A show consists of a front page built from the HTML copied from the HPR database. Attached to the item are all the files associated with the show; always the audio files and any other assets such as photographs, added text, scripts, etc. The intention is to make the copy of the show on the IA stand-alone. For historical reasons, there are some shows where not all associated files have yet been uploaded. There should be a record of these, but nothing has yet been done to add missing files.
Status
-
At the time of writing, 2022-03-05, most of the older shows in the range 1-870 have been uploaded (in reverse numerical order) but the last three (1-3) have not, due to a naming clash.
-
Update 2022-08-04: the naming clash mentioned above was cleared and all shows have now been uploaded. The project to re-upload certain shows is ongoing. This will ensure all assets are on the IA and that any metadata is up to date.
History
We have been adding HPR shows to the Internet Archive since 2010 when shows 1-620 were uploaded as MP3 audio in batches of 10. For example, the audio for shows 121-130 exist as the batch: https://archive.org/details/Hackerpublicradio.org-archiveEp0121-Ep0130
There was a delay of four years before the current project began in 2014. Since then shows have been uploaded individually, with show notes. The original cycle was to upload the previous weeks' shows each weekend, and gradually work through the older shows going back in time.

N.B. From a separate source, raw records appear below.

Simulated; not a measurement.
{"formula": "BiScMoO6", "space_group": "P-31c", "property": "surface energy and band edges", "of": {"face": "(1 0 -1 1)", "terminations": ["O, with BiO (out of BiO2) at 0.71 Å and Sc at 1.03 Å beneath it as cut", "O (out of BiO2), with Sc at 0.28 Å and O at 0.91 Å beneath it as cut"]}, "method": {"name": "r²SCAN on a slab", "program": "dft"}, "notes": ["The cut isn't flat, but goes round some atoms.", "The cut breaks 7.0 Bi–O (2.37 Å), 5.3 Sc–O (2.09 Å) and 1.8 Mo–O (1.92 Å) bonds per nm², for the two new faces together.", "The slab's two sides differ, so its energy and stress are their means, and any pair of numbers is in the order of the terminations.", "The slab is bare and stoichiometric. A learned potential (PET-OMat) chose its cut.", "The values leave out spin–orbit coupling.", "The remaining notes are on the crystal's structure and ground state.", "With spin–orbit coupling a gap in r²SCAN is usually too narrow, so it needn't be nearer the real one than the gap without."], "caution": "Some of these results are doubtful; see the notes after them.", "structure": {"cell": {"a": 5.303, "c": 9.745}, "sites": [["Bi", "2b", 0, 0, 0], ["Sc", "2c", "1/3", "2/3", 0.25], ["Mo", "2d", "2/3", "1/3", 0.25], ["O", "12i", 0.0238, 0.3769, 0.6398]], "relaxed_in": "r²SCAN", "starting_structure": "a calculated one from the Alexandria database", "slab": {"atoms": 90, "thickness_A": 20.8, "surface_cell": {"a": 5.3, "b": 11.09, "gamma": 76.2}}}, "values": {"mean_surface_energy_J_per_m2": null, "ionisation_energy_eV": null, "electron_affinity_eV": null}, "ground_state": {"method": "r²SCAN", "program": "dft", "energy_above_hull_meV_per_atom": 75, "magnetic_order": "none"}, "notes_on_the_results": {"notes": ["As cut, the slab seems to have an electric field inside, from a polar cut or from charge that passes between its sides, and it wasn't relaxed. Another termination of this face needn't have one. Such a field tilts a slab's levels, and makes its energy depend on its thickness. So its figures are unreliable, and none is given as a value.", "The remaining notes are on the crystal's structure and ground state.", "At its size, the gap in r²SCAN is typically 20 to 40% too narrow, by our tests, and can be under half the real one."], "on_the_method": {"known_error": "None applies, since it gives no value."}}, "run_times": {"this_property": ["The learned potential PET-OMat, first guess at the structure, which DFT may not use (18 atoms): 8 s on 4 vCPUs (Intel Xeon).", "The learned potential PET-OMat, screening and relaxations of candidate slabs, 4 runs (at most 128 atoms): from 1.7 min (1 face) to 11 min (14 faces) on 16 vCPUs (AMD EPYC), summing to 21 min.", "r²SCAN relaxation in a fixed cell, 6 runs (cell with vacuum): from 47 s (72 atoms, 8 k-points, 7 steps) to 3.0 min (162 atoms, 4 k-points, 11 steps) on 16 vCPUs, summing to 10 min.", "r²SCAN single point, 14 runs: from 10 s (36 atoms, 36 k-points) to 6.5 min (90 atoms, 55 k-points, cell with vacuum) on 16 vCPUs, summing to 15 min.", "r²SCAN single point, 2 runs (18 atoms): 11 s (64 k-points) and 14 s (48 k-points) on 4 vCPUs (Intel Xeon).", "r²SCAN single point with band energies, 3 runs (cell with vacuum): from 1.9 min (108 atoms, 12 k-points, bands at 22 k-points) to 8.7 min (162 atoms, 6 k-points, bands at 12 k-points) on 16 vCPUs, summing to 13 min.", "r²SCAN single point with band energies, 2 runs (18 atoms, bands at 1 k-point): 7 s (48 k-points) and 8 s (75 k-points) on 4 vCPUs (Intel Xeon).", "HSE06 single point with band energies (18 atoms, 75 k-points, bands at 1 k-point): 27 s on 16 vCPUs (AMD EPYC).", "HSE06 single point, 3 runs (cell with vacuum): from 2.4 min (108 atoms, 2 k-points) to 3.0 min (72 atoms, 6 k-points) on 16 vCPUs, summing to 8.3 min.", "Together these used 18 vCPU-hours.", "These runs were for 4 cuts of its faces together."]}}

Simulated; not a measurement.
{"formula": "Mg14ZrCu", "space_group": "Amm2", "property": "electric field gradients and quadrupole couplings", "method": {"name": "r²SCAN", "program": "dft", "known_error": "In our tests on 74 crystals, 83 quadrupole couplings of various elements lay typically 10% from the measured ones, and within 25% four times in five, though small ones can be far off."}, "notes": ["The gradients are for atoms at rest. Vzz is the tensor's principal value of largest size. A coupling is the size of eQVzz/h, for the isotope's tabulated quadrupole moment Q (Stone, IAEA, INDC(NDS)-0833, 2021). A site's number counts its element's sites in the structure's order."], "caution": "Some of these results are doubtful; see the notes after them.", "structure": {"cell": {"a": 10.016, "b": 6.168, "c": 11.156}, "sites": [["Mg", "2a", 0, 0, 0], ["Mg", "2a", 0, 0, 0.4978], ["Mg", "4c", 0.2468, 0, 0.662], ["Mg", "4c", 0.2797, 0, 0.1486], ["Mg", "4d", 0, 0.2448, 0.2487], ["Mg", "4e", 0.5, 0.2385, 0.7642], ["Mg", "8f", 0.2574, 0.249, 0.4136], ["Zr", "2b", 0.5, 0, 0.5124], ["Cu", "2b", 0.5, 0, 0.984]], "relaxed_in": "r²SCAN", "starting_structure": "a calculated one from the Alexandria database"}, "values": {"sites": {"Mg1": {"Vzz_1e21_V_per_m2": 0.42, "asymmetry": 0.1, "isotope": "25Mg", "quadrupole_coupling_size_MHz": 2.01, "highest_NQR_line_MHz": 0.602}, "Mg2": {"Vzz_1e21_V_per_m2": 0.56, "asymmetry": 0.02, "isotope": "25Mg", "quadrupole_coupling_size_MHz": 2.72, "highest_NQR_line_MHz": 0.815}, "Mg3": {"Vzz_1e21_V_per_m2": -0.57, "asymmetry": 0.07, "isotope": "25Mg", "quadrupole_coupling_size_MHz": 2.76, "highest_NQR_line_MHz": 0.826}, "Mg4": {"Vzz_1e21_V_per_m2": 0.35, "asymmetry": 0.25, "isotope": "25Mg", "quadrupole_coupling_size_MHz": 1.66, "highest_NQR_line_MHz": 0.493}, "Mg5": {"Vzz_1e21_V_per_m2": -0.32, "asymmetry": 0.55, "isotope": "25Mg", "quadrupole_coupling_size_MHz": 1.54, "highest_NQR_line_MHz": 0.439}, "Mg6": {"Vzz_1e21_V_per_m2": -1.66, "asymmetry": 0.0, "isotope": "25Mg", "quadrupole_coupling_size_MHz": 7.99, "highest_NQR_line_MHz": 2.4}, "Mg7": {"Vzz_1e21_V_per_m2": -0.6, "asymmetry": 0.62, "isotope": "25Mg", "quadrupole_coupling_size_MHz": 2.89, "highest_NQR_line_MHz": 0.815}, "Zr": {"Vzz_1e21_V_per_m2": 3.46, "asymmetry": 0.42, "isotope": "91Zr", "quadrupole_coupling_size_MHz": 14.7, "highest_NQR_line_MHz": 4.28}, "Cu": {"Vzz_1e21_V_per_m2": -4.49, "asymmetry": 0.17, "Vzz_axis": "along b (towards a neighbouring Zr)", "isotope": "63Cu", "quadrupole_coupling_size_MHz": 23.9, "highest_NQR_line_MHz": 12.0}}}, "ground_state": {"method": "r²SCAN", "program": "dft", "energy_above_hull_meV_per_atom": 63, "magnetic_order": "none"}, "notes_on_the_results": {"notes": ["By Löwdin's projections, Cu's d orbitals hold 9.81 electrons, and dxy + dx²−y² − (dxz + dyz)/2 − dz² is +0.03, with z along the axis of Vzz. These counts move charge from anions to cations, so they compare only between sites with like neighbours, and to about 0.03 electron. A positive imbalance makes Vzz more positive, but uneven p orbitals, which aren't counted, often outweigh it.", "At Mg1, Mg2, Mg3, Mg4, Mg5, Mg6, Mg7 and Zr, a coarser mesh of k-points may change the gradient by up to a quarter, or by 0.04 × 10²¹ V/m² where it is small."]}, "run_times": {"this_property": ["r²SCAN single point with electric field gradients, 2 runs (16 atoms): 25 s (320 k-points) and 50 s (648 k-points) on 16 vCPUs (Intel Xeon).", "r²SCAN single point (16 atoms, 648 k-points): 68 s on 16 vCPUs (Intel Xeon).", "Together these used 38 vCPU-minutes."]}}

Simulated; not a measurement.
{"formula": "GaAlN2", "space_group": "I-42d", "property": "electronic permittivity and Born charges", "method": {"name": "HSE06 perturbation theory, with the ions held, on the structure from r²SCAN", "program": "dft", "known_error": "In our tests of HSE06 on 19 crystals without moments, the electronic permittivity was typically 2% from the measured one, and at worst 35% too low."}, "notes": ["The indices and the reflectance, at normal incidence, hold well below the gap and above the vibrations, and the polarisability is by Clausius and Mossotti's relation. A single permittivity is a mean over directions, and the single index and the reflectance follow from the mean electronic permittivity. The principal indices are listed lowest first, and the birefringence is their spread.", "Tensors have x along a and y in the plane of a and b, and a Born tensor is that of the atom at its site's listed position, with a row for each direction of the field.", "The structure's stability wasn't tested in HSE06.", "The remaining notes are on the crystal's structure and ground state.", "The gap in r²SCAN is typically 20 to 30% too narrow, by our tests."], "caution": "The crystal's structure or ground state is in some doubt; see the notes after the results.", "values": {"electronic_permittivity": 4.65, "refractive_index": 2.16, "principal_refractive_indices": [2.156, 2.157, 2.157], "birefringence": 0.001, "reflectance_below_the_gap": 0.134, "electronic_polarisability_Å3_per_formula_unit": 5.71, "electronic_permittivity_tensor": [[4.65, 0, 0], [0, 4.65, 0], [0, 0, 4.65]], "born_charges_e": [{"site": "Ga", "mean": 2.63, "tensor": [[2.61, -0.15, 0], [0.15, 2.61, 0], [0, 0, 2.68]]}, {"site": "Al", "mean": 2.58, "tensor": [[2.61, 0.17, 0], [-0.17, 2.61, 0], [0, 0, 2.51]]}, {"site": "N", "mean": -2.6, "tensor": [[-2.62, 0, 0], [0, -2.6, -0.02], [0, -0.03, -2.6]]}]}, "measured": ["Measured on Al0.5Ga0.5N (alloy, P63mc): electronic permittivity 4.4 (film, in the basal plane, infrared ellipsometry)."], "structure": {"cell": {"a": 4.432, "c": 8.871}, "sites": [["Ga", "4a", 0, 0, 0], ["Al", "4b", 0, 0, 0.5], ["N", "8d", 0.2626, 0.25, 0.125]], "relaxed_in": "r²SCAN", "starting_structure": "a calculated one from the Alexandria database"}, "ground_state": {"method": "r²SCAN", "program": "dft", "energy_above_hull_meV_per_atom": 14, "magnetic_order": "none"}, "notes_on_the_results": {"notes": ["The remaining notes are on the crystal's structure and ground state.", "Another structure of this formula, one from the Materials Project in space group P3m1, lies 6 meV per atom below the crystal."]}, "run_times": {"this_property": ["HSE06 single point (8 atoms, 32 k-points): 6 s on 16 vCPUs (AMD EPYC).", "HSE06 DFPT permittivity and Born charges with their ground state (8 atoms, 32 k-points): 1.7 min on 16 vCPUs (AMD EPYC).", "HSE06 DFPT permittivity and Born charges with their ground state (8 atoms, 147 k-points, 320-point k-mesh for the field's response in a reduced basis, 3×3×3 k-mesh for the exact exchange in that response): 43 min on 32 vCPUs (Intel Xeon).", "Together these used 23 vCPU-hours."]}}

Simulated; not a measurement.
{"formula": "Ti3Sb", "space_group": "Pm-3n", "property": "magnetic ground state among collinear orders", "method": {"name": "r²SCAN", "program": "dft", "known_error": "On metals with no moment on V to Ni or in an f shell in our tests, it told rightly whether a magnet has a net moment or is an antiferromagnet in 4 of 7, gave moments to 7 of 18 that have no magnetic order, and made weak magnets' moments several times too large."}, "notes": ["The moments are spins alone, and a site's is that within a sphere whose radius is about 0.4 of its atom's shortest bond.", "The values with spin–orbit coupling rest on a further run, with no atom moved and the spins started along c. All the others leave it out.", "r²SCAN can give a metal moments that are too large, or that the real one lacks, and can choose the wrong order."], "caution": "Some of these results are doubtful; see the notes after them.", "values": {"magnetic_order": "ferromagnetic", "kind_of_order_is_decided_in_this_method": true, "net_moment_μB_per_formula_unit": 2.57, "magnetisation_T": 0.42, "site_moments_μB": {"Ti": 0.59, "Sb": -0.05}, "spin_polarisation_at_fermi_level_percent": -3, "with_spin_orbit": {"sizes_of_spin_moments_μB": {"Ti": 0.58}, "net_spin_moment_μB_per_formula_unit": 2.53}, "without_it_on_the_same_k_points": {"sizes_of_spin_moments_μB": {"Ti": 0.58}, "net_spin_moment_μB_per_formula_unit": 2.53}, "list_of_orders": [{"order": "parallel spins", "energy_meV_per_magnetic_atom": 0}, {"order": "spins opposed in 1/3 of the Ti–Ti pairs at 2.61 Å and 2/3 at 3.20 Å", "energy_meV_per_magnetic_atom": 16.0}, {"order": "spins opposed in half of the Ti–Ti pairs at 2.61 Å and all at 3.20 Å (0.6 μB on only 2/3 of the Ti)", "energy_meV_per_magnetic_atom": 16.3}, {"order": "spins opposed in 1/3 of the Ti–Ti pairs at 2.61 Å and 1/3 at 3.20 Å", "energy_meV_per_magnetic_atom": 17.0}]}, "structure": {"cell": {"a": 5.227}, "sites": [["Ti", "6c", 0.25, 0, 0.5], ["Sb", "2a", 0, 0, 0]], "relaxed_in": "r²SCAN", "starting_structure": "a measured one from the Crystallography Open Database"}, "ground_state": {"method": "r²SCAN", "program": "dft", "energy_above_hull_meV_per_atom": 0}, "notes_on_the_results": {"notes": ["By their coarse meshes of k-points, the list's energies can be several meV off.", "The polarisation is averaged over about 0.1 eV, and is negative since it favours the minority spin.", "Learned potentials relaxed some other structures of this formula and put them higher, and DFT didn't calculate them, so one may still be lower.", "This is the lowest state found from ten collinear starts. The list's distances and energies, per Ti, are from rougher runs with fewer k-points, on the structure relaxed from parallel spins. With the two compared states relaxed and with the full k-points, the best other state lies 14.4 meV per Ti higher. The list leaves out further states, from +19.7 up."]}}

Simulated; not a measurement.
{"formula": "DyCoGe", "space_group": "Pnma", "property": "plasma frequency and Fermi velocity", "method": {"name": "r²SCAN", "program": "Our DFT code and BoltzTraP2 26.3.1", "known_error": "In our tests on 28 metals, its plasma frequencies missed the measured ones by 13% in the median and were mostly too high, most of all in the magnets Fe and FeSn, at 1.7 and 2.6 times the measured."}, "notes": ["BoltzTraP2 interpolated the bands from 2717 irreducible k-points. The sums over the Fermi surface are at 300 K, without spin–orbit coupling. The plasma frequency is Drude's, unscreened. All electrons are taken to have one mean free path λ, which isn't calculated. Correlations that make electrons heavier are left out.", "These are the figures of the magnetic order that is given, and can change much with that order.", "The remaining notes are on the crystal's structure and ground state.", "A real form can lie above another if it is made at high pressure or temperature. DFT can also misrank two forms, as r²SCAN puts rutile above anatase, and hcp Co above bcc.", "Dy is calculated as trivalent, with its 4f electrons held in the core, so their moment and levels are left out. Its PAW file is pslibrary's, regenerated with an added f projector that was set by agreement with VASP.", "r²SCAN puts the magnetic metals Cr, Fe and Co too low in energy beside many of their compounds, so one that has been made can seem unstable, most of all where that element is among its competing phases.", "A non-collinear magnetic order, of which none was calculated, may be lower.", "r²SCAN can give a metal moments that are too large, or that the real one lacks, and can choose the wrong order."], "caution": "The crystal's structure or ground state is in some doubt; see the notes after the results.", "structure": {"cell": {"a": 6.965, "b": 4.243, "c": 7.167}, "sites": [["Dy", "4c", 0.0151, 0.25, 0.2013], ["Co", "4c", 0.3458, 0.25, 0.9374], ["Ge", "4c", 0.204, 0.25, 0.6014]], "relaxed_in": "r²SCAN", "starting_structure": "a calculated one from the Materials Project"}, "values": {"plasma_frequency_eV": 1.63, "rms_fermi_velocity_1e5_m_per_s": 2.04, "resistivity_times_mean_free_path_1e-16_ohm_m2": 41.8, "lowest_plasma_frequency_eV": 1.36, "highest_plasma_frequency_eV": 1.96, "resistivity_times_mean_free_path_along_best_axis_1e-16_ohm_m2": 33.9, "resistivity_times_mean_free_path_along_worst_axis_1e-16_ohm_m2": 51.4}, "ground_state": {"method": "r²SCAN", "program": "our DFT code", "energy_above_hull_meV_per_atom": 17, "magnetic_order_without_4f_moments": "antiferromagnetic"}, "notes_on_the_results": {"notes": ["The plasma frequency is 1.96 eV along c, 1.52 along a and 1.36 along b, with a root mean square of 1.63. On their own k-mesh, these sums have 0.43 states per eV and atom at the Fermi level.", "The resistivity times λ is 33.9 × 10⁻¹⁶ Ω m² along c, 43.8 along a and 51.4 along b, with a harmonic mean of 41.8.", "The remaining notes are on the crystal's structure and ground state.", "The crystal lies 17 meV per atom above another structure of this formula, one built by analogy with a form of CeCoGe, in space group P4/nmm.", "In its magnetic order, a distortion strains the crystal by up to 0.4% and shifts atoms by up to 0.02 Å, which is averaged out in the structure that is given."]}, "run_times": {"this_property": ["Our DFT code, r²SCAN single point with band energies, 19 runs (24 atoms, 200 k-points, spin-polarised): from 78 s (bands at 63 k-points) to 2.8 min (bands at 340 k-points) on 16 vCPUs (AMD EPYC), summing to 44 min.", "BoltzTraP2, band interpolation and Boltzmann transport, 5 runs (24 atoms, 20 bands): from 3 s (63 irreducible k-points) to 42 s (2,717 irreducible k-points) on 4 vCPUs (Intel Xeon), summing to 62 s.", "Together these used 12 vCPU-hours."]}}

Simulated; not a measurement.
{"formula": "BaTiO3", "space_group": "Pm-3m", "property": "an error bar on a formation energy", "method": {"name": "BEEF-vdW's ensemble, starting from the crystal as relaxed in r²SCAN", "program": "VASP 6.6.1", "settings": {"compare": "elements"}, "run_in": "BEEF-vdW", "as_run": ["Energies in BEEF-vdW, by VASP. Each spread is one standard deviation over its ensemble of functionals, with the structures and densities held.", "The crystal was relaxed again in BEEF-vdW, without spin, as its ground state had no moments, and its volume grew by 2.9%."], "by_quantity": ["formation energy: BEEF-vdW, with its ensemble's spread"], "in_general": "The crystal, its elements and competing phases are relaxed in BEEF-vdW, a trained functional with an ensemble of variants (Wellendorff et al., 2012). Of our 124 nonmagnetic compounds, 65% had a measured enthalpy within one spread. BEEF-vdW's formation enthalpies were 0.18 eV per atom too shallow for insulators, 0.12 for carbides, nitrides and borides, and about right for intermetallics. The spread misses errors that all variants share, as in NiO. VASP gives the energies, their parts, forces and stresses, and ASE makes the ensemble's members from the parts. Our own scripts step the structures to their minima, take differences between phases, and work out the members' spread and shares."}, "notes": ["Energies in BEEF-vdW, by VASP. Each spread is one standard deviation over its ensemble of functionals, with the structures and densities held.", "It wasn't set against any competing phase."], "structure": {"cell": {"a": 3.994}, "sites": [["Ba", "1a", 0, 0, 0], ["Ti", "1b", 0.5, 0.5, 0.5], ["O", "3c", 0, 0.5, 0.5]], "relaxed_in": "r²SCAN", "starting_structure": "a calculated one from the Materials Project"}, "values": {"formation_energy_in_BEEF-vdW_in_eV_per_atom": -3.138, "spread_of_the_formation_energy_over_BEEF-vdW's_ensemble_in_eV_per_atom": 0.304}, "notes_on_the_results": {"notes": ["The crystal was relaxed again in BEEF-vdW, without spin, as its ground state had no moments, and its volume grew by 2.9%.", "Formation energy: −3.138 eV per atom, with a spread of 0.304, from bcc Ba (space group Im-3m), hcp Ti (space group P6_3/mmc) and O₂ molecules."], "on_the_method": {"uncertainty_of_the_calculation": {"formation energy": "0.3 eV per atom"}}}, "run_times": {"this_calculation": ["VASP, BEEF-vdW single point, 2 runs (5 atoms): 16 s (5×5×5 k-mesh, light settings) and 21 s (500 k-points) on 16 vCPUs (Intel Xeon).", "The learned potential PET-OMat, finite-difference Hessian to precondition DFT's relaxation (5 atoms): 11 s on 4 vCPUs (AMD EPYC).", "VASP, BEEF-vdW relaxation (5 atoms, 5×5×5 k-mesh, 3 steps): 48 s on 16 vCPUs (AMD EPYC).", "VASP, BEEF-vdW single point with its error ensemble, 4 runs: from 15 s (1 atom, 12×12×12 k-mesh) to 4.4 min (2 atoms, 1 k-point, spin-polarised) on 16 vCPUs (AMD EPYC), summing to 5.6 min.", "Together these used 1.9 vCPU-hours."]}}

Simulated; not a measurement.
{"formula": "TlAc2US6", "space_group": "R3", "property": "magnetic ground state among collinear orders", "method": {"name": "r²SCAN+rVV10", "program": "dft", "known_error": "On compounds of Ce, Yb and the actinides in our tests, it told rightly whether a magnet has a net moment or is an antiferromagnet in 29 of 41, and gave moments to 30 of 43 that have no magnetic order."}, "notes": ["The moments are spins alone, and a site's is that within a sphere whose radius is about 0.4 of its atom's shortest bond.", "A label such as S1 counts that element's sites, in the structure's order.", "The values with spin–orbit coupling rest on a further run, with no atom moved and the spins started along c. All the others leave it out. A small change in an actinide's spin doesn't show that the coupling matters little.", "A partly filled 5f shell has several states in r²SCAN, and a calculation can end in one that is up to 0.1 eV per atom above the lowest, with another gap and another ranking of the magnetic orders.", "The moments on uranium are the spins alone, without the orbital moment, which opposes the spin and is usually as large or larger. The real moments on uranium, and their order, may be quite different, or they may vanish.", "r²SCAN puts the filled 5f levels of uranium too high and the empty ones too low, so the real gap may be much wider than r²SCAN's.", "With spin–orbit coupling a gap in r²SCAN+rVV10 is usually too narrow, so it needn't be nearer the real one than the gap without."], "caution": "Some of these results are doubtful; see the notes after them.", "values": {"magnetic_order": "antiferromagnetic", "kind_of_order_is_decided_in_this_method": true, "net_moment_μB_per_formula_unit": 0.0, "site_moments_μB": {"U": [1.21, -1.21], "S1": [0.04, -0.04], "S2": [0.04, -0.04]}, "with_spin_orbit": {"sizes_of_spin_moments_μB": {"U": 1.1}}, "without_it_on_the_same_k_points": {"sizes_of_spin_moments_μB": {"U": 1.21}}, "list_of_orders": [{"order": "the ground state's order (spins opposed in 2/3 of the U–U pairs at 7.44 Å and 1/3 at 7.61 Å)", "energy_meV_per_magnetic_atom": -1.3}, {"order": "spins opposed in none of the U–U pairs at 7.44 Å and all at 7.61 Å", "energy_meV_per_magnetic_atom": -1.2}, {"order": "spins opposed in 2/3 of the U–U pairs at 7.44 Å and 2/3 at 7.61 Å", "energy_meV_per_magnetic_atom": -0.3}, {"order": "parallel spins", "energy_meV_per_magnetic_atom": 0}]}, "structure": {"cell": {"a": 7.436, "c": 18.839}, "sites": [["Tl", "3a", 0, 0, 0], ["Ac", "3a", 0, 0, 0.2124], ["Ac", "3a", 0, 0, 0.7293], ["U", "3a", 0, 0, 0.52], ["S", "9b", 0.0493, 0.3456, 0.1149], ["S", "9b", 0.0673, 0.6774, 0.2754]], "relaxed_in": "r²SCAN+rVV10", "starting_structure": "a calculated one from the Alexandria database"}, "ground_state": {"method": "r²SCAN+rVV10", "program": "dft", "energy_above_hull_meV_per_atom": 120}, "notes_on_the_results": {"notes": ["By their coarse meshes of k-points, the list's energies can be several meV off.", "Spins are opposed in 2/3 of the U–U pairs at 7.44 Å and in 1/3 at 7.61 Å. The spins form alternating (101) layers, 6.1 Å apart. With its spins parallel, the net moment is 1.00 μB per formula unit, which counts the spin outside the spheres too. The spins lie 7.4 Å or more apart and hardly couple, so they would be paramagnetic at all but the lowest temperatures.", "This is the lowest state found from five collinear starts. The list's distances and energies, per U, are from rougher runs with fewer k-points, on the structure relaxed from parallel spins. With the full k-points, and relaxed only where that promised a gain, this state lies 1.3 meV per U below parallel spins. Relaxing this order promised next to no gain, so its structure is the one to which the parallel start relaxed. The list leaves out the state without moments, which lies at +654."]}}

The main tools used are make_metadata
(a locally-developed
Perl script) and ia
(a Python script created by IA programmers).
Originally in the current project, all that was uploaded was the WAV format audio and the show notes. The WAV file was transcoded to other formats by the Internet Archive software.
Towards the end of 2017 auxiliary files were uploaded for shows that have
them: files like pictures, examples, supplementary notes and so forth. Also,
in December 2017 we started pointing our RSS feeds at the Internet Archive instead
of the HPR server, and, since the audio files transcoded on the Internet
Archive machines do not include audio tags, we began generating all the
formats ourselves, with tags, and uploaded them too. We also needed to upload
shows for the week ahead rather than the week just gone. A script called
weekly_upload
performed the necessary steps top preload shows. This is not
currently used.
In early 2021 the upload strategy was changed. A script called
future_upload
was written which determines if there are
shows to upload from the cacheing area on borg
. It does this by consulting a
history file and by querying the IA itself. If shows are found they are
uploaded.
At around the same time, a script called past_upload
was
written to upload shows in the range 1-870. This collects the show audio from
the HPR server - which is just MP3 format - transcodes it into all of the
formats required on the IA, and uploads the results. This is run on a regular
basis from borg
, processing five shows a day so as not to overload the IA
servers.
A SQLite database exists (called ia.db
) which is used to hold information
about shows uploaded to the IA. This is useful to keep track of what has been
done, it is used when generating the monthly Community News show notes, and is
intended to be incorporated into the planned new HPR database design.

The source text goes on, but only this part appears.